Q: What does it mean to have “privilege” or a “privileged upbringing”? Is this just having parents with money, or is there something else involved?
A: Privilege is best understood as ‘a culture of success’. You may understand and expect this culture to help you out in life. There’s no guarantee that it will or that you will understand it properly, but chances are better than zero.
So growing up with money that you didn’t earn is not going to help you earn money. So just because you are a consumer doesn’t make you a producer. Just because your parents have a talent doesn’t mean you will have talent as well.
Here’s the best way to understand the difference.
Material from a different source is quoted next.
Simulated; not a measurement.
{"formula": "CaY2Co4Ga2", "space_group": "C2/m", "property": "relaxed structure and formation energy", "method": {"name": "r²SCAN", "program": "dft", "known_error": "On magnetic metals in our tests, it missed measured formation enthalpies by 0.08 eV per atom and volumes by 2% on average. Its competing phases and elements may have used any of our builds. Put on one zero, their energies agreed within 0.13 meV per atom in nine of ten, but about one magnetic run in fifty ended in another state."}, "notes": ["A learned potential took the relaxation's first steps, and DFT finished it. No distortion of lower symmetry was looked for, except any that an order of spins or orbitals brings, so the crystal may be unstable against one.", "The hull is built from a list of measured and predicted phases of these elements, in the same method. Most of those were relaxed by a learned potential and then loosely by DFT, which in a few left the potential's cell as it was.", "In our tests the cohesive energies of 22 transition metals missed by 0.4 eV per atom on average, and a compound carries its elements' errors in proportion.", "The states at the Fermi level are averaged over about 0.1 eV.", "A label such as Co1 counts that element's sites, in the structure's order.", "Our list of phases has no other structure of this formula, so none was compared.", "r²SCAN puts the magnetic metals Cr, Fe and Co too low in energy beside many of their compounds, so one that has been made can seem unstable, most of all where that element is among its competing phases. In our tests, the formation energies of CoSb, Co₂P, Zr₂Co, HfCo₂, FeGe, FeSi and Cr₃Si lay about 0.1 to 0.2 eV per atom above measured ones, but those of Pt's alloys with Cr or Fe (CrPt₃, FePt, FePt₃ and Fe₃Pt) lay about as far below.", "r²SCAN can give a metal moments that are too large, or that the real one lacks, and can choose the wrong order."], "values": {"formation_energy_eV_per_atom": -0.278, "energy_above_hull_meV_per_atom": 82, "cohesive_energy_eV_per_atom": 4.16, "band_gap_eV": 0.0, "states_at_fermi_level_per_eV_per_atom": 0.33, "unenhanced_sommerfeld_coefficient_mJ_per_K2_per_mol_of_atoms": 0.79, "density_g_per_cm3": 5.91, "volume_Å3_per_atom": 18.51, "magnetic_order": "ferromagnetic", "kind_of_order_is_decided_in_this_method": true, "net_moment_μB_per_formula_unit": 5.21, "dimensions_of_bonding": 3, "is_polar": false, "nearest_neighbours_Å": {"Co–Co": 2.34, "Co–Ga": 2.42, "Ca–Co": 2.72, "Y–Co": 2.95}, "neighbours": {"Ca": "8 Co (2 at 2.72, 4 at 3.29 and 2 at 3.37 Å, the nearest two 180° apart), 2 Ga at 3.27 Å and 4 Y at 3.65 Å", "Y": "6 Co at 2.95 to 3.09 Å, 4 Ga (1 at 3.02, 1 at 3.07 and 2 at 3.29 Å), 3 Y (1 at 3.47 and 2 at 3.56 Å) and 2 Ca at 3.65 Å", "Co1": "2 Co at 2.34 and 2.51 Å, 2 Ga at 2.47 Å, 5 Y (2 at 2.95, 2 at 2.97 and 1 at 3.00 Å) and 1 Ca at 3.37 Å", "Co2": "3 Ga (2 at 2.42 and 1 at 2.45 Å), 3 Co (2 at 2.44 and 1 at 2.51 Å), 3 Ca (1 at 2.72 and 2 at 3.29 Å) and 1 Y at 3.09 Å", "Ga": "5 Co (2 at 2.42, 1 at 2.45 and 2 at 2.47 Å), 4 Y (1 at 3.02, 1 at 3.07 and 2 at 3.29 Å) and 1 Ca at 3.27 Å"}, "lowest_mixture_of_other_formulas": [{"formula": "YCo11", "space_group": "I4_1/amd", "share_of_atoms": 0.472, "formation_energy_eV_per_atom": -0.06, "structure_is_from": "our own calculations"}, {"formula": "YGa", "space_group": "Cmcm", "share_of_atoms": 0.357, "formation_energy_eV_per_atom": -0.764, "structure_is_from": "the Materials Project"}, {"formula": "Ca28Ga11", "space_group": "Imm2", "share_of_atoms": 0.155, "formation_energy_eV_per_atom": -0.362, "structure_is_from": "the Materials Project"}, {"formula": "Y3Co8", "space_group": "Im-3m", "share_of_atoms": 0.016, "formation_energy_eV_per_atom": -0.14, "structure_is_by_analogy": true}], "energy_above_that_mixture_meV_per_atom": 82}, "structure": {"cell": {"a": 10.225, "b": 4.177, "c": 8.063, "beta": 104.61}, "sites": [["Ca", "2a", 0, 0, 0], ["Y", "4i", 0.381, 0, 0.6204], ["Co", "4i", 0.0884, 0, 0.6248], ["Co", "4i", 0.2434, 0, 0.9201], ["Ga", "4i", 0.3115, 0, 0.2335]], "relaxed_in": "r²SCAN", "before_relaxation": {"source": "a calculated one from the Open Quantum Materials Database", "space_group": "C2/m", "cell": {"a": 10.171, "b": 4.105, "c": 8.006, "beta": 100.53}, "sites": [["Ca", "2a", 0, 0, 0], ["Y", "4i", 0.3768, 0, 0.6238], ["Co", "4i", 0.0843, 0, 0.6229], ["Co", "4i", 0.2506, 0, 0.9193], ["Ga", "4i", 0.3203, 0, 0.2301]]}}, "notes_on_the_results": {"notes": ["The formation energy is relative to fcc Ca, hcp Y (ferromagnetic in r²SCAN, unlike the real metal; the moments lower that metal by about 40 meV per Y atom), ferromagnetic fcc Co (lower in r²SCAN than its usual form) and α-Ga."]}, "run_times": {"relaxation_and_ground_state": ["The learned potential PET-OMat, first guess at the structure, which DFT may not use (9 atoms): 11 s on 4 vCPUs (AMD EPYC).", "r²SCAN single point, 2 runs (9 atoms): 11 s (200 k-points, light settings) and 15 s (60 k-points, spin-polarised) on 4 vCPUs (Intel Xeon).", "r²SCAN single point, 31 runs (spin-polarised): from 6 s (9 atoms, 200 k-points, light settings) to 62 s (36 atoms, 144 k-points) on 16 vCPUs, summing to 11 min.", "r²SCAN relaxation, 5 runs (spin-polarised): from 24 s (18 atoms, 120 k-points, 2 steps) to 2.5 min (36 atoms, 60 k-points, 6 steps) on 16 vCPUs, summing to 5.2 min.", "r²SCAN single point, 2 runs (spin-polarised, light settings): 3.4 min (9 atoms, 200 k-points) and 4.2 min (18 atoms, 120 k-points) on 16 vCPUs (Intel Xeon).", "r²SCAN single point with band energies (9 atoms, 576 k-points, bands at 369 k-points, spin-polarised): 38 s on 16 vCPUs (Intel Xeon).", "Together these used 6.5 vCPU-hours."]}}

You could call the culture of success a pattern. Therefore the culture of failure is an anti-pattern. For example. People expect doctors not to be excitable but calm. If your doctor is nervous and jittery, he won’t be a success. People expect bankers to be conservative with money. A banker who wears a 40k gold chain is an anti-pattern. People expect rock stars to be rebellious. A rock star who dresses like a banker will lose her audience.
Adopting the culture of success helps you see who does and does not flaunt an anti-pattern. In many ways Elon Musk flaunts the anti-pattern of an engineer. He certainly has revolutionized his industries, so like I said, adopting the culture doesn’t guarantee success. Millions of engineers work for companies like Raytheon and Lockheed Martin. They switch employers all the time - it’s the same culture in aerospace, many of whom hold secret clearances. You have a ‘privilege’ if you know how to get a secret clearance in aerospace - but you’re simply conforming to the expectations of aerospace culture of success. If you don’t do so, you shouldn’t expect to get secret clearance.
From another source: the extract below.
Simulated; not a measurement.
{"formula": "BaICl", "space_group": "Pnma", "property": "relaxed structure and formation energy", "method": {"name": "r²SCAN+rVV10", "program": "dft"}, "notes": ["A learned potential took the relaxation's first steps, and DFT finished it. No distortion of lower symmetry was looked for, except any that an order of spins or orbitals brings, so the crystal may be unstable against one.", "The values with spin–orbit coupling rest on a further run, with no atom moved. All the others leave it out.", "The hull is built from a list of measured and predicted phases of these elements, in the same method. Most of those were relaxed by a learned potential and then loosely by DFT, which in a few left the potential's cell as it was.", "The formation energy is relative to bcc Ba, solid I₂ and Cl₂ molecules.", "Our list of phases has no other structure of this formula, so none was compared.", "The gap of a halide in r²SCAN+rVV10 is typically 25 to 35% too narrow, by our tests.", "With spin–orbit coupling a gap in r²SCAN+rVV10 is usually too narrow, so it needn't be nearer the real one than the gap without."], "values": {"formation_energy_eV_per_atom": -2.617, "energy_above_hull_meV_per_atom": 0, "cohesive_energy_eV_per_atom": 4.28, "band_gap_eV": 4.06, "gap_is_direct": true, "least_direct_gap_eV": 4.06, "density_g_per_cm3": 4.84, "volume_Å3_per_atom": 34.29, "magnetic_order": "none", "formation_energy_with_spin_orbit_eV_per_atom": -2.608, "band_gap_with_spin_orbit_eV": 3.83, "least_direct_gap_with_spin_orbit_eV": 3.83, "dimensions_of_bonding": 3, "is_polar": false, "nearest_neighbours_Å": {"Ba–Cl": 3.14, "Ba–I": 3.58}, "neighbours": {"Ba": "4 Cl (2 at 3.14, 1 at 3.15 and 1 at 3.24 Å) and 5 I (1 at 3.58, 2 at 3.61 and 2 at 3.64 Å)", "I": "5 Ba (1 at 3.58, 2 at 3.61 and 2 at 3.64 Å)", "Cl": "4 Ba (2 at 3.14, 1 at 3.15 and 1 at 3.24 Å)"}, "lowest_mixture_of_other_formulas": [{"formula": "Ba7I2Cl12", "space_group": "P-6", "share_of_atoms": 0.583, "formation_energy_eV_per_atom": -2.91, "structure_is_from": "Alexandria"}, {"formula": "BaI2", "space_group": "Pnma", "share_of_atoms": 0.417, "formation_energy_eV_per_atom": -2.096, "structure_is_from": "the Materials Project"}], "energy_above_that_mixture_meV_per_atom": -46}, "measured": ["Measured on BaClI (Pnma): density 4.6 g/cm³ (Eu-doped)."], "structure": {"cell": {"a": 8.538, "b": 4.984, "c": 9.67}, "sites": [["Ba", "4c", 0.2185, 0.25, 0.1201], ["I", "4c", 0.4763, 0.25, 0.8284], ["Cl", "4c", 0.3548, 0.25, 0.4326]], "relaxed_in": "r²SCAN+rVV10", "before_relaxation": {"source": "a guess, made by putting other elements into another crystal's structure, and relaxing or resizing it with learned potentials", "space_group": "Pnma", "cell": {"a": 8.577, "b": 4.987, "c": 9.81}, "sites": [["Ba", "4c", 0.2191, 0.25, 0.1198], ["I", "4c", 0.4743, 0.25, 0.8282], ["Cl", "4c", 0.3557, 0.25, 0.4319]]}}, "notes_on_the_results": {"notes": ["Through its 5 I and 4 Cl, Ba shares faces with 4 Ba, edges with 8 Ba, and corners with 4 Ba.", "The relaxed crystal is itself among the listed phases, one built by analogy with a form of BaIBr.", "No moments survive from a start with parallel spins.", "The band gap is direct, at Γ."], "on_the_method": {"known_error": "On compounds with a large volume per atom in our tests, it missed measured formation enthalpies by 0.06 eV per atom and volumes by 1.7% on average. Its competing phases and elements may have used any of our builds. Put on one zero, their energies agreed within 0.13 meV per atom in nine of ten, but about one magnetic run in fifty ended in another state."}}, "run_times": {"relaxation_and_ground_state": ["The learned potential PET-MAD, first guess at the structure, which DFT may not use (12 atoms): 11 s on 4 vCPUs (AMD EPYC).", "r²SCAN+rVV10 single point, 3 runs (12 atoms): from 15 s (16 k-points) to 28 s (108 k-points) on 4 vCPUs (Intel Xeon), summing to 70 s.", "r²SCAN+rVV10 relaxation (12 atoms, 24 k-points, 5 steps): 23 s on 4 vCPUs (Intel Xeon).", "r²SCAN+rVV10 single point with band energies (12 atoms, 24 k-points, bands at 54 k-points): 11 s on 16 vCPUs (AMD EPYC).", "r²SCAN+rVV10 single point with band energies (12 atoms, 24 k-points, bands at 4 k-points): 15 s on 4 vCPUs (Intel Xeon).", "r²SCAN+rVV10+SOC single point with band energies, 2 runs (12 atoms, 16 k-points): 7 s (bands at 12 k-points) and 12 s (with a search for the band edges over many further k-points) on 16 vCPUs (AMD EPYC).", "Together these used 16 vCPU-minutes."]}}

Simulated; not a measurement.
{"formula": "HfPtCu", "space_group": "Cmcm", "property": "relaxed structure and formation energy", "method": {"name": "r²SCAN", "program": "dft", "known_error": "On alloys and other crystals with few anions or none in our tests, it missed measured formation enthalpies by 0.05 eV per atom and volumes by 1.5% on average. Its competing phases and elements may have used one too. Put on one zero, their energies agreed within 0.13 meV per atom in nine of ten, but about one magnetic run in fifty ended in another state."}, "notes": ["A learned potential took the relaxation's first steps, and DFT finished it. No distortion of lower symmetry was looked for, except any that an order of spins or orbitals brings, so the crystal may be unstable against one.", "The values with spin–orbit coupling rest on a further run, with no atom moved. All the others leave it out.", "The hull is built from a list of measured and predicted phases of these elements, in the same method. Most of those were relaxed by a learned potential and then loosely by DFT, which in a few left the potential's cell as it was.", "In our tests the cohesive energies of 22 transition metals missed by 0.4 eV per atom on average, and a compound carries its elements' errors in proportion.", "The states at the Fermi level are averaged over about 0.1 eV.", "The formation energy is relative to hcp Hf, fcc Pt and fcc Cu."], "caution": "Some of these results are doubtful; see the notes after them.", "structure": {"cell": {"a": 4.276, "b": 9.009, "c": 5.117}, "sites": [["Hf", "4c", 0, 0.2883, 0.25], ["Pt", "4c", 0, 0.603, 0.25], ["Cu", "4a", 0, 0, 0]], "relaxed_in": "r²SCAN", "before_relaxation": {"source": "a guess, made by putting other elements into another crystal's structure, and relaxing or resizing it with learned potentials", "space_group": "Cmcm", "cell": {"a": 4.245, "b": 9.069, "c": 5.117}, "sites": [["Hf", "4c", 0, 0.29, 0.25], ["Pt", "4c", 0, 0.6036, 0.25], ["Cu", "4a", 0, 0, 0]]}}, "values": {"formation_energy_eV_per_atom": -0.825, "energy_above_hull_meV_per_atom": 0, "cohesive_energy_eV_per_atom": 6.14, "band_gap_eV": 0.0, "states_at_fermi_level_per_eV_per_atom": 0.36, "unenhanced_sommerfeld_coefficient_mJ_per_K2_per_mol_of_atoms": 0.84, "density_g_per_cm3": 14.73, "volume_Å3_per_atom": 16.43, "magnetic_order": "none", "formation_energy_with_spin_orbit_eV_per_atom": -0.826, "band_gap_with_spin_orbit_eV": 0.0, "states_at_fermi_level_with_spin_orbit_per_eV_per_atom": 0.35, "dimensions_of_bonding": 3, "is_polar": false, "nearest_neighbours_Å": {"Cu–Cu": 2.56, "Pt–Cu": 2.66, "Hf–Pt": 2.71}, "neighbours": {"Hf": "5 Pt (2 at 2.71, 2 at 2.74 and 1 at 2.83 Å), 6 Cu (2 at 2.90 and 4 at 3.14 Å) and 4 Hf at 3.41 Å", "Pt": "4 Cu at 2.66 Å, 5 Hf (2 at 2.71, 2 at 2.74 and 1 at 2.83 Å) and 2 Pt at 3.16 Å", "Cu": "2 Cu at 2.56 Å, 4 Pt at 2.66 Å and 6 Hf (2 at 2.90 and 4 at 3.14 Å)"}, "lowest_mixture_of_other_formulas": [{"formula": "HfPt", "space_group": "Cmcm", "share_of_atoms": 0.5, "formation_energy_eV_per_atom": -1.221, "structure_is_from": "the Materials Project"}, {"formula": "HfPtCu4", "space_group": "F-43m", "share_of_atoms": 0.5, "formation_energy_eV_per_atom": -0.426, "structure_is_from": "Alexandria"}], "energy_above_that_mixture_meV_per_atom": -2}, "notes_on_the_results": {"notes": ["Learned potentials relaxed some other structures of this formula and put them higher, and DFT didn't calculate them, so one may still be lower. The nearest is in space group I4mm, and is estimated to lie about 45 meV per atom higher.", "The relaxed crystal is itself among the listed phases, one built by analogy with a form of HfCoCu.", "No lower state came from starting with parallel spins."]}, "run_times": {"relaxation_and_ground_state": ["The learned potential PET-MAD, first guess at the structure, which DFT may not use (6 atoms): 9 s on 4 vCPUs (Intel Xeon).", "r²SCAN single point, 5 runs (6 atoms): from 11 s (96 k-points, spin-polarised) to 25 s (960 k-points) on 4 vCPUs (AMD EPYC), summing to 80 s.", "r²SCAN relaxation (6 atoms, 384 k-points, 6 steps): 32 s on 4 vCPUs (Intel Xeon).", "r²SCAN relaxation (6 atoms, 960 k-points, 4 steps): 12 s on 16 vCPUs (AMD EPYC).", "r²SCAN single point with band energies (6 atoms, 480 k-points, bands at 357 k-points): 10 s on 16 vCPUs (AMD EPYC).", "r²SCAN single point with density of states (6 atoms, 300 k-points, 2,400-point k-mesh for the density of states): 10 s on 16 vCPUs (AMD EPYC).", "r²SCAN+SOC single point with density of states (6 atoms, 300 k-points, 2,400-point k-mesh for the density of states): 30 s on 16 vCPUs (AMD EPYC).", "Together these used 25 vCPU-minutes."]}}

If you grow up in a household where you have different manners and cultural behaviors than the people who run businesses, you can still be successful in business, but your chances are better if you understand and conform to the ‘unwritten rules’. Or maybe you’ll troll around for ‘life hacks’. It’s all the same thing, you wish your parents would have taught you X, Y and Z when you were a kid. Now you have to break your bad habit and learn a new skill and turn it into your habit. That’s difficult. If your habit is to take extra money that falls into your hands and bet it on football games or trips to Vegas, chances are that you’re not the kind of person who runs a good business and always meets payroll. If you grew up respecting gangsters with fat gold ropes, then you’re going to probably have a longer road to success as something other than a gangster.
There’s also the ‘black hole’ problem, which is that you don’t even know what your bad habits are. You think maybe your boss is being discriminatory against you because you always act like you know better. But you had untrustworthy parents and it was necessary for your survival to always second-guess them. So you think you’re being smart at work, but the boss thinks you’re just being insubordinate. You think every dog is vicious because where you grew up they were, so you don’t trust dogs or the people who own them.
There are very hard limits on what money can buy. It cannot buy trust. It cannot buy the habits of a culture. You can’t just put money in a plate or bribe a priest and then call yourself Catholic. You have to adopt the pattern. You can’t shadowbox your way into the UFC. You have to learn the moves and train. If your parents, smoke, drink or curse casually at home, maybe you think that’s how everyone behaves - and plus you only watch and enjoy movies where people do those things, otherwise you think it’s not realistic. So you think your habits are ‘keeping it real’ and then you’re surprised when people don’t treat you with respect in fancy restaurants, even when you’re spending all that money. People don’t just instantaneously change their attitude when you throw money in their faces. Well, maybe some people do - that’s their bad habit.
Here in Los Angeles, we have a lot of Mexicans who come from poor farming families. Maybe their parents have nothing more than an 8th grade education and don’t speak English. Well if those were my parents, I would think I’m doing very well if I speak English and graduate from high school. But not compared to kids whose parents are college educated and work in professions. On the other hand, if I run a trade business, like landscaping and I employ 12 workers and have 3 trucks full of tools and equipment, I have the pattern for that kind of success that a lawyer’s kid will probably never know. They’ll be lining up for the service I provide.
The biggest mistake people make is that they don’t take the effort to develop new disciplines and new skills because they think the game is fixed. These people simply don’t understand how labor markets work - again a failure to study a pattern of success. No you may never be an economist, but you should listen to economists. No you may never be a mathematician, but you should learn algebra. No you may never be a dentist, but your should brush your teeth. You may never teach English, but you should read books.
You should understand that there is a politics of talking about ‘privilege’ that lulls people into complacency so that they will believe their success depends on the destruction of ‘privilege’. That’s a trap. Everyone with desire and discipline can learn a culture of success. Just get after it yourself.